As you read this, remember that the melting of the ice caps that anchor the planet's climate is accelerating. Desertification is advancing, part of a warming action that threatens the next generation with grave shortages of water and arable land. Those conditions, not just economic problems and transportation issues, go to make up the context in which the business of bailing out the auto industry has to be discussed.

Now consider that an issue still undecided among the myriad annoying questions attending that bailout has been whether the government, as a condition of giving the motormeisters billions in taxpayer money, should require them to abandon their suits against California, Vermont and Rhode Island for setting emissions standards that are stricter than federal standards (Massachusetts and 10 other states have also set emission standards similar to California's).

Should these companies be allowed to use taxpayer money to continue to fight states that want them to curb tailpipe emissions? To fight them for the right to go on polluting?

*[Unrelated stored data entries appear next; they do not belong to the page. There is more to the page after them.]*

{"formula": "Tm2SnS5", "sg": "Imm2", "xc": "HSE", "remark": "4f levels left out", "calculated least direct gap [eV]": 2.57}
{"formula": "SrZnOTe", "sg": "R3m", "xc": "rev-vdW-DF2", "calculated least direct gap [eV]": 1.82}
{"formula": "Lu2O3", "sg": "Ia-3", "xc": "r²SCAN", "calculated least direct gap [eV]": 4.09, "lab value": "band gap = 5.5 eV"}
{"formula": "LiLuO2", "sg": "R-3m", "xc": "HSE", "calculated least direct gap [eV]": 6.31, "calculated band gap with spin-orbit coupling [eV]": 6.07, "density [g/cm³]": 7.66, "energy above competing phases [meV/atom]": 89}
{"formula": "lithium borocarbide (LiBC)", "sg": "P6_3/mmc", "xc": "HSE", "calculated least direct gap [eV]": 1.95}
{"formula": "Li4Be2P2S", "sg": "P-3m1", "xc": "HSE06+D3", "calculated least direct gap [eV]": 3.50, "density [g/cm³]": 2.00, "energy above competing phases [meV/atom]": 50}
{"formula": "Ba6PtHf5O18", "sg": "R-3m", "xc": "r²SCAN", "calculated least direct gap [eV]": 3.08, "calculated band gap with spin-orbit coupling [eV]": 3.00}
{"formula": "AgBiO2", "sg": "Pca2_1", "xc": "HSE06+D3", "calculated least direct gap [eV]": 2.13, "density [g/cm³]": 9.14, "energy above competing phases [meV/atom]": 65}
{"formula": "AgThPa2N5", "sg": "R3m", "xc": "r²SCAN", "calculated least direct gap [eV]": 1.20, "calculated band gap with spin-orbit coupling [eV]": 0.57}
{"formula": "KBaPb2Hf2TiTaS12", "sg": "P-1", "xc": "HSE", "calculated least direct gap [eV]": 1.56}
{"formula": "Tl2Ca2Pb2Mg3Ge4S16", "sg": "I-42d", "xc": "HSE", "calculated least direct gap [eV]": 3.21, "density [g/cm³]": 4.23, "energy above competing phases [meV/atom]": 43}
{"formula": "Sr6NdAl7O18", "sg": "R-3", "xc": "r²SCAN", "remark": "4f levels left out", "calculated least direct gap [eV]": 4.44}
{"formula": "gold monosulfide (AuS)", "sg": "P2_1/c", "xc": "HSE", "calculated least direct gap [eV]": 1.08}
{"formula": "CuMgHg2GaTe5", "sg": "C222_1", "xc": "HSE", "calculated least direct gap [eV]": 1.06}
{"formula": "Th2TiO6", "sg": "Ccce", "xc": "HSE", "calculated least direct gap [eV]": 5.22, "density [g/cm³]": 8.39}
{"formula": "Ca2ZrTiO6", "sg": "P2_1/c", "xc": "HSE", "calculated least direct gap [eV]": 4.58, "calculated band gap with spin-orbit coupling [eV]": 4.57}
{"formula": "Ga2Al2Sb3As", "sg": "P-4m2", "xc": "r²SCANh", "calculated least direct gap [eV]": 1.13, "calculated band gap with spin-orbit coupling [eV]": 0.92, "density [g/cm³]": 4.83, "energy above competing phases [meV/atom]": 27}
{"formula": "gamma-germanium telluride", "sg": "Pnma", "xc": "HSE", "calculated least direct gap [eV]": 0.53}
{"formula": "FeOs2GaAlSi3", "sg": "P-1", "xc": "HSE", "calculated least direct gap [eV]": 1.00}
{"formula": "PbPtSe3", "sg": "Pnma", "xc": "HSE", "calculated least direct gap [eV]": 0.94}
{"formula": "CaHf2O2N2", "sg": "R-3m", "xc": "HSE", "calculated least direct gap [eV]": 3.45}
{"formula": "SbICl2", "sg": "P2_1/c", "xc": "HSE06+D3", "calculated least direct gap [eV]": 3.65, "density [g/cm³]": 4.19, "energy above competing phases [meV/atom]": 26}
{"formula": "Cs2Hf3O6(O2)", "sg": "C2/m", "xc": "HSE", "calculated least direct gap [eV]": 3.09, "density [g/cm³]": 6.45, "energy above competing phases [meV/atom]": 30}
{"formula": "LiSi2C2", "sg": "R-3m", "xc": "r²SCAN", "calculated least direct gap [eV]": 2.53}
{"formula": "K2B2OS4", "sg": "Pbcn", "xc": "HSE", "calculated least direct gap [eV]": 3.95, "density [g/cm³]": 1.68, "energy above competing phases [meV/atom]": 39}
{"formula": "ZnGa2SnP4", "sg": "I-42m", "xc": "HSE06+D3", "calculated least direct gap [eV]": 2.12, "calculated band gap with spin-orbit coupling [eV]": 2.00, "density [g/cm³]": 4.47, "energy above competing phases [meV/atom]": 7}
{"formula": "AlSb3", "sg": "P3m1", "xc": "HSE", "calculated least direct gap [eV]": 0.69}
{"formula": "PtGe2O6", "sg": "P-31m", "xc": "HSE", "calculated least direct gap [eV]": 2.74}
{"formula": "ZrNbO3N", "sg": "Pca21", "xc": "HSEsol", "calculated least direct gap [eV]": 3.06, "calculated band gap with spin-orbit coupling [eV]": 3.01, "density [g/cm³]": 6.48, "energy above competing phases [meV/atom]": 32}
{"formula": "SrMg2InGaN4", "sg": "P42/m", "xc": "HSE", "calculated least direct gap [eV]": 2.18}
{"formula": "KAl2GeAs", "sg": "Pnma", "xc": "HSE", "calculated least direct gap [eV]": 0.41}
{"formula": "In16O17", "sg": "Amm2", "xc": "HSE", "calculated least direct gap [eV]": 1.41}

Is this question a question at all? For whom is it a question? When these captains of industry have proved over and over again by their failures to stay viable that their gas-slurping products don't sell, why should the taxpayers pay the expenses they've racked up not just for one day in court, but by going round after round? They've lost their suits in California, Vermont and Rhode Island, but they haven't seen the light; they're appealing.

Swirling around all the bailout questions—bailouts for banks and financial services, bailouts for the Big Three—are false as well as genuine complexities. What the economy needs going forward is sense and sustainability. The ice caps are melting. Should taxpayers who can barely hang onto their own homes pay for lawyer time for Detroit to fight states that want to curb greenhouse gas emissions? The ice caps are melting. Any entity that gets federal money has to meet federally imposed conditions. What sense is there in bailing out Detroit if Detroit doesn't retool for clean transportation? The ice caps are melting.